The State Council is responsible for the formulation and implementation of basic plans and policies concerning a wide range of government functions. The results of deliberation by the council are conveyed to the Presidential Secretariat and the Office of the Prime Minister, the two principal units responsible for coordination and supervision relating to various government agencies. Given the importance of economic performance to the stability and security of the nation, the Economic Planning Board plays a significant role in the administrative and economic process. The minister of the board by law doubles as deputy prime minister his senior assistants, many of them holding advanced degrees from foreign universities, have been among the ablest public servants in the country.

As South Korean observers have noted, the president's power to appoint persons to senior and deputy ministerial positions not only has administrative significance but also is an important political tool for balancing factional interests within the president's party and for rewarding loyalty. The South Korean media closely scrutinize high-level appointments for clues to politics within the ruling party. The announcement in early 1990 of plans to merge the ruling party and two of the three major opposition parties and to institute a cabinet-responsibility form of government produced even more intensive interest in cabinet appointments.

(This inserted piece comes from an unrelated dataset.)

- free-standing (111) slab of monoclinic (P21/c) HfO2 with 5 cation layers, surface loading of 1 HF for every 49 Å² of each face: one-shot HSE06 on r2SCAN+rVV10 orbitals and geometries (remark: this method missed its lab check; sensitive to the arrangement of H; the k-mesh can miss a band edge) ionization energy (IE) from the bulk VBM to the mean vacuum level of the two faces 8.47 eV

In 1989 a presidentially appointed Administration Reform Commission concluded a fourteen-month study concerning the structure of the government. In reporting its findings to the president, the panel proposed a number of changes, including the merger or abolition of several State Council ministries and other government agencies. Faced with strenuous lobbying by officials of the agencies concerned, the ruling party and government administration tabled most of the recommendations. Several proposals were implemented. The new Ministry of Culture, established in late 1989 from the former Ministry of Culture and Information, was placed under the initial direction of Yi O-yong, a prominent essayist and literary critic. The new ministry continued the cultural and artistic functions of its predecessor and also took over responsibilities concerning national and public libraries and national language policy from the Ministry of Education. The establishment of the Ministry of Environment, upgraded from the former Office of Environment within the M2bd Ministry of Health and Social Affairs, acknowledged that national development over the preceding three decades had often neglected environmental concerns. Its establishment redeemed a pledge made in both the 1980 and 1987 constitutions that the people of South Korea "shall have the right to a healthy and pleasant environment," and that the government would take measures for environmental protection.